Konrad Werner: Hired killers

Everything gets privatised nowadays, including killing people, but hiring security companies in war zones is something we expect the CIA to do. Now those geeky Germans are in on it too.

Everything gets privatised nowadays, including killing people, but hiring security companies in war zones is something we expect the CIA to do. Now those geeky Germans are in on it too.

I’ve only ever interviewed someone with a gun once. He was called Horst Rütten, a former navy man who seemed to think his office in Hamburg was not as safe as it looked. He carried a pistol with him, but the effect was ruined a bit by the fact that he carried it in one of those cases that tourists attach to their belts to keep their mobile phones.

Horst runs a private security company in Hamburg, and one of the things he provides is a team of five well-trained likely lads to guard your cargo ship against pirates. Officially, you’re not meant to allow hired guns onto your ship – at least the German shipping association advises against it – but it is not illegal.

Similarly, the German government advises against German security firms sending one hundred ex-soldiers to go and fight for a Somali warlord. But the company Asgaard, made up of former Bundeswehr people, has just signed a deal with one such “opposition leader” to fight against the UN-supported government in Somalia, guarded by African Union troops trained by current German soldiers.

Effectively, former German soldiers are fighting new ones.
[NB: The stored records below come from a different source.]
substrate-free HfO2 film 8 cation layers thick, cut parallel to the (011) plane of the monoclinic P21/c crystal, +3% in-plane biaxial strain, unpassivated by r²SCAN+rVV10 (remark: not checked against measurements) -> layer-resolved ECoN averaged over both slab faces, cation layer 1 from the surface 5.0, layer-resolved ECoN averaged over both slab faces, cation layer 2 from the surface 6.3, layer-resolved ECoN averaged over both slab faces, cation layer 3 from the surface 6.5, layer-resolved ECoN averaged over both slab faces, cation layer 4 from the surface 6.6
substrate-free Hf0.5Zr0.5O2 film 2 cation layers thick, cut parallel to the (001) plane of the tetragonal P42/nmc crystal, indexed on a 3.6 × 3.6 × 5.2 Å cell, Hf and Zr in alternate planes, in-plane lattice relaxed, with areas as cut, bare, held to its symmetry by r²SCAN+rVV10 (remark: not checked against measurements; keeps its phase only while its symmetry is held) -> layer-resolved ECoN averaged over both slab faces, cation layer 1 from the surface 4.9
substrate-free ZrO2 film 8 cation layers thick, cut parallel to the (100) plane of the tetragonal P42/nmc crystal, indices for (a, b, c) = (3.6, 3.6, 5.2) Å, 1 H2O(ads) per 37 Å² on each side by r²SCAN+rVV10 (remark: not checked against measurements; it may have no barrier to the lower form; only metastable) -> layer-resolved ECoN averaged over both slab faces, cation layer 1 from the surface 5.8, layer-resolved ECoN averaged over both slab faces, cation layer 2 from the surface 6.9, layer-resolved ECoN averaged over both slab faces, cation layer 3 from the surface 6.4, layer-resolved ECoN averaged over both slab faces, cation layer 4 from the surface 6.55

Simulation summary

| formula | symmetry | theory | hole mass (harmonic mean over directions) [m_e] |
|---|---|---|---|
| ScPb2SbO6 | Imm2 | LDA | 0.669 |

As much as this raises the impression that Germans haven’t got the hang of using naked capitalism to serve their own military purposes, it is still alright. Considering that all armies are basically hired killers anyway, maybe in some madcap way Asgaard are doing this, and the government is allowing it to happen, just to keep the economy going.

Horst Köhler (I’m all about Horsts this week) sacked himself the other day for saying that Germany was at war to protect its economic interests – not a very controversial point, and not worth jacking it all in over. Maybe he was just bored of being President of Germany – unsurprising, seeing as it is the most nondescript political office ever invented. The Belgian minister for chairs gets out of bed every day by reminding himself that he is not the German president.

He should have said that war IS the economy, and the economy is war, and then recited some TS Eliot and explained that space travel is impossible because you can’t land on a fraction.  Then he could have sacked everyone else and unleashed his private army of Horsts. They’d be a host of Horsts, I suppose.